Broker: credit risk in Australia rocketing
An Australian insurance broker has revealed its latest credit risk index score which shows a still worsening credit risk environment. Here's why brokers should be offering trade credit insurance.
Trade credit insurance broker NCI have revealed that its credit risk index score has continued to rise from the 4th quarter of 2011, indicating a worsening of the current credit risk environment. For the second quarter of 2012 there was a 3.5% lift from the first quarter of the year.
NCI stated there has been a 20% increase in the number of credit insurance claims and a 64% increase in the dollar value of claims for the past quarter, largely supported by the failures of Retravision Southern and Hastie Group.
Majority of key credit managers interviewed stated that 'days sales outstanding' have increased and they have incurred bad debts in the last quarter. They believe that in the next three months, it will be difficult to get payments from debtors.
According to ASIC, for the year up to May, total corporate collapses have increased to 13.1% over the last year, which is 8.3% higher than during the GFC.
In June, insurer QBE told Insurance Business that trade credit insurance is the product every broker simply should be offering.
"Trade credit insurance is a natural offering for a broker,” said Richard Wulff, QBE Group General Manager of Trade Credit and Surety.

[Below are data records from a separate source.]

DFT results

- SiO2 (amorphous), one triplet O2 molecule: PBE0-D3(BJ) on r²SCAN+rVV10 geometries (remark: not checked against measurements; a learned potential made the glass; the search can miss sites where the gas takes an electron or reacts) median permeation activation energy EP (5 cells, maximum along the most favorable pathway through the glass, measured from the free gas) 0.66 eV, overall diffusion barrier along the optimal minimum-energy path (MEP) through the glass, referenced to the lowest-energy site (5-cell median) 0.89 eV
- hydrogenated amorphous silicon carbonitride (SiCN:H) with 39% H (modelled as Si36N22C28H54), one Ne atom, at one cell's bottleneck, centred 2 Å from the nearest atom of the undisturbed glass, closest contact Ne to H 2.13 Å: rev-vdW-DF2 on r²SCAN+rVV10 geometries (remark: not checked against measurements; the glass is a bond-switching model) permeation activation energy EP (maximum along the most favorable pathway through the glass, measured from the free gas) 0.19 eV, diffusion barrier (highest point on the lowest-barrier path through the glass, relative to the lowest-energy site) 0.27 eV
- amorphous hydrogenated silicon nitride (SiN:H) with 20 atomic percent hydrogen (simulation cell Si44N62H26), one NO molecule, at the bottleneck of one cell, in a ring of 9 Si and 9 N atoms, centered 1.69 Å from the nearest atom of the unperturbed glass, shortest contact O–H 1.93 Å: r²SCAN on r²SCAN+rVV10 geometries (remark: not checked against measurements; the glass is a bond-switching model; the search can miss sites where the gas takes an electron or reacts; for the intact gas, which may also react with the glass) permeation activation energy EP (maximum along the most favorable pathway through the glass, measured from the free gas) 0.79 eV
- a-SiOC (9 at.% C, H-free, Si42C10O64 supercell), one CH4 molecule, at the migration bottleneck of one glass model, inside a ring with 7 Si and 7 O members, centred 2.31 Å from the nearest atom before gas insertion, tightest contact 2.12 Å from guest H to host O: r²SCAN+rVV10 (remark: not checked against measurements; the glass is a bond-switching model) permeation activation energy EP (maximum along the most favorable pathway through the glass, measured from the free gas) 1.37 eV, diffusion barrier (highest point on the lowest-barrier path through the glass, relative to the lowest-energy site) 1.71 eV, zero-point contribution to the permeation barrier 0.16 eV
- amorphous SiOCN with 11% H (modelled as Si40O40N18C10H14), one HF molecule, at one cell's bottleneck, in a ring of 7 Si, 2 N and 5 O atoms, centred 1.57 Å from the nearest atom of the undisturbed glass, closest contact H to O 1.43 Å: r²SCAN on r²SCAN+rVV10 geometries (remark: not checked against measurements; the glass is a bond-switching model; for the intact gas, which may also react with the glass) permeation activation energy EP (maximum along the most favorable pathway through the glass, measured from the free gas) 0.98 eV, diffusion barrier (highest point on the lowest-barrier path through the glass, relative to the lowest-energy site) 1.49 eV
- amorphous SiC:H dielectric whose H atomic fraction is 42% (represented by Si40C44H60), one CO molecule, diffusion bottleneck in a single cell, its center 1.23 Å from the closest atom of the guest-free glass, closest contact d(C–H) = 1.87 Å: r²SCAN on r²SCAN+rVV10 geometries (remark: not checked against measurements; the glass is a bond-switching model; for the intact gas, which may also react with the glass) permeation activation energy EP (maximum along the most favorable pathway through the glass, measured from the free gas) 1.10 eV, diffusion barrier (highest point on the lowest-barrier path through the glass, relative to the lowest-energy site) 1.09 eV
- porous organosilicate glass (SiCOH) with a CH3:Si ratio of 2:3 (Si27C18O45H54 model), one CH4 molecule, single-cell bottleneck, center-to-nearest-atom distance 2.71 Å in the pristine glass, closest gas–glass approach 2.41 Å between H and H: r²SCAN on r²SCAN+rVV10 geometries (remark: not checked against measurements; the glass is a bond-switching model; the gas only turns or shifts at the saddle; one of the path's saddles is unconfirmed, so the barrier may be too low; a lower path may be missing) permeation activation energy EP (maximum along the most favorable pathway through the glass, measured from the free gas) 0.00 eV, diffusion barrier (highest point on the lowest-barrier path through the glass, relative to the lowest-energy site) 0.08 eV
- phosphosilicate glass (PSG) with P:Si = 1:8 (Si32P4O74 model), one Xe atom, bottleneck of one cell, ring = 9 Si + 1 P + 10 O, d(bottleneck center–nearest atom) = 2.21 Å in the unperturbed host, guest–host d_min = 2.89 Å for Xe···O: r²SCAN on r²SCAN+rVV10 geometries (remark: not checked against measurements; the glass is a bond-switching model) permeation activation energy EP (maximum along the most favorable pathway through the glass, measured from the free gas) 2.73 eV, diffusion barrier (highest point on the lowest-barrier path through the glass, relative to the lowest-energy site) 2.03 eV
- organosilicate glass (SiCOH) with 25% of the bridging O atoms replaced by CH2 (Si32C16O48H32 supercell), one NH3 molecule, bottleneck of one cell, ring = 9 Si + 3 C + 6 O, d(bottleneck center–nearest atom) = 2.07 Å in the unperturbed host, guest–host d_min = 1.94 Å for H···O: r²SCAN on r²SCAN+rVV10 geometries (remark: not checked against measurements; the glass is a bond-switching model) permeation activation energy EP (maximum along the most favorable pathway through the glass, measured from the free gas) 0.51 eV, diffusion barrier (highest point on the lowest-barrier path through the glass, relative to the lowest-energy site) 0.80 eV
- OSG (SiCOH) with one methyl group per three Si atoms (modeled as Si30C10O55H30), one NH3 molecule, at the migration bottleneck of one glass model, inside a ring with 10 Si and 10 O members, centred 0.9 Å from the nearest atom before gas insertion, tightest contact 2.10 Å from guest H to host O: r²SCAN+rVV10 (remark: not checked against measurements; the glass is a bond-switching model; a lower path may be missing) permeation activation energy EP (maximum along the most favorable pathway through the glass, measured from the free gas) 0.29 eV, diffusion barrier (highest point on the lowest-barrier path through the glass, relative to the lowest-energy site) 0.74 eV, zero-point contribution to the permeation barrier 0.10 eV
- F-doped silicon oxide (SiOF) with 7 at.% F (amorphous Si36F8O68 model), one H2O molecule, at the bottleneck of one cell, in a ring of 10 Si and 10 O atoms, centered 2.37 Å from the nearest atom of the unperturbed glass, shortest contact H–F 1.80 Å: r²SCAN on r²SCAN+rVV10 geometries (remark: not checked against measurements; the glass is a bond-switching model) permeation activation energy EP (maximum along the most favorable pathway through the glass, measured from the free gas) -0.04 eV, diffusion barrier (highest point on the lowest-barrier path through the glass, relative to the lowest-energy site) 0.32 eV
- borophosphosilicate glass (Si28B6P4O75, B:P:Si = 3:2:14), one CO2 molecule: PBE0-D3(BJ) on r²SCAN+rVV10 geometries (remark: not checked against measurements; the glass is a bond-switching model) median permeation activation energy EP (5 cells, maximum along the most favorable pathway through the glass, measured from the free gas) 0.98 eV, overall diffusion barrier along the optimal minimum-energy path (MEP) through the glass, referenced to the lowest-energy site (5-cell median) 1.36 eV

“A broker goes to a client and asks what kind of risks they have and this will include property, liability, or perhaps marine insurance if they do international trade. During that conversation it is a natural question to ask: ‘what about your trade receivables? Aren’t you worried about that?’”
Earlier this year OAMPS Insurance Brokers also established a trade credit insurance division which provides products related to trade debtor insurance, surety products, bank related funding and securitisation needs for the Australian domestic and export market.